Why does language move some of us to anxiety or even rage?
For centuries, sticklers have donned the cloak of authority to control how people use words. In this sensational new book, Robert Lane Greene strikes back to defend the fascinating, real-life diversity of this most basic human faculty. Along the way, he corrects Bill Bryson’s “facts” about words, challenges the rhetoric of Lynne Truss’s bestselling Eats, Shoots & Leaves, and explains why speech is a lot like jazz.
Travel with Greene on a rollicking world tour that shows the role language beliefs play in shaping our identities, for good and ill. From the Tower of Babel to Atatürk’s banning of Arabic script, he charts how language “experts” moved from myth-making to rule-making and from building cohesive communities to building modern nations.
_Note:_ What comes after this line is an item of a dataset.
r²SCAN gives wurtzite indium phosphide (under uniaxial strain of -0.75% in the [11̄00] direction) a strain-induced change in total energy of 0.410 meV per atom and a uniaxial stress (tension positive) of -0.688 GPa. LDA predicts that SnGeO₂ (P4mm, #99) ((001) biaxial strain, ε = -4.5%) has a strain-induced change in total energy of 46.74 meV per atom and an average in-plane normal stress (+ tensile, − compressive) of -12.24 GPa. HSE06+D3(BJ) predicts that TiPtS2Se2 (P3m1) (-3% uniaxial strain along [1-100]) has a strain-induced change in total energy of 7.649 meV per atom and a uniaxial stress (tension positive) of -4.234 GPa. PBEsol predicts that Mg₂BeHgZn₂Te₆ (C2, #5) (+4.5% shear, axes [100] and [010]) has a strain-induced change in total energy of 4.172 meV per atom and a shearing stress of 1.010 GPa. LAK predicts that NaRa₂O₆Br (Fm3̄m, #225) ((001) biaxial strain, ε = -1.5%) has a strain-induced change in total energy of 3.382 meV per atom and an average in-plane normal stress (+ tensile, − compressive) of -2.176 GPa. PBEsol predicts that zinc-blende boron phosphide (under uniaxial strain of +2% in the [110] direction) has a strain-induced change in total energy of 5.254 meV per atom and a uniaxial stress (tension positive) of 7.229 GPa. r²SCAN predicts that magnesium germanium nitride (R3m, #160) ((101̄0) biaxial strain, ε = +2%) has a strain-induced change in total energy of 8.176 meV per atom and an average in-plane normal stress (+ tensile, − compressive) of 5.512 GPa. PBEsol predicts that NaBiHf₂O₆ (Imm2, #44) (under uniaxial strain of +1% in the [001] direction) has a strain-induced change in total energy of 0.721 meV per atom and a uniaxial stress (tension positive) of 1.760 GPa. PBEsol gives CaMgSe₂ (P4/mmm, #123) ((100) biaxial strain, ε = -0.5%) a strain-induced change in total energy of 0.608 meV per atom and an average in-plane normal stress (+ tensile, − compressive) of -0.603 GPa. PBEsol predicts that KCuO (I4/mmm) (+1.5% biaxial strain in the (001) plane) has a strain-induced change in total energy of 2.073 meV per atom and an average in-plane normal stress (+ tensile, − compressive) of 1.108 GPa. GFN1-xTB (tight binding) gives SiSn (R-3m) (+1% uniaxial strain along [0001], other dimensions held) a strain-induced change in total energy of 0.892 meV per atom and a uniaxial stress (tension positive) of 1.063 GPa. LDA gives chalcopyrite cadmium germanium phosphide (I4̄2d, #122) ((110) biaxial strain, ε = -3%) a strain-induced change in total energy of 18.54 meV per atom and an average in-plane normal stress (+ tensile, − compressive) of -4.583 GPa. OFR2 predicts that AlB₂P₃ (P3m1, #156) (under uniaxial strain of +1.5% in the [0001] direction) has a strain-induced change in total energy of 2.834 meV per atom and a uniaxial stress (tension positive) of 4.404 GPa. SevenNet-0 (machine-learned potential) predicts that Ga4PAs2Sb (I-4) (-1% uniaxial strain along [110]) has a strain-induced change in total energy of 0.469 meV per atom and a uniaxial stress (tension positive) of -0.629 GPa. optB86b-vdW gives Pb2SnSSe2 (P-3m1) (-1% biaxial strain in the (10-10) plane) a strain-induced change in total energy of 1.497 meV per atom and an average in-plane normal stress (+ tensile, − compressive) of -0.830 GPa. rigid-ion Morse (force field) gives Ba₃Sn₂O₇ (Cmmm, #65) ((001) biaxial strain, ε = -1%) a strain-induced change in total energy of 2.079 meV per atom and an average in-plane normal stress (+ tensile, − compressive) of -2.273 GPa.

This enthralling book reveals that our arguments about language may relate to something else entirely, and illuminates the rewards of being flexible with our words. You Are What You Speak will certainly get people talking.
‘This is a masterly survey of language…erudite and witty.’— Julian Burnside
‘An erudite and provocative argument.’— the Age
Robert Lane Greene is an international correspondent for the Economist, and a former columnist for the New Republic. His writing has appeared in the New York Times, on Slate, and in other publications. He speaks nine languages and is a term member of the Council on Foreign Relations.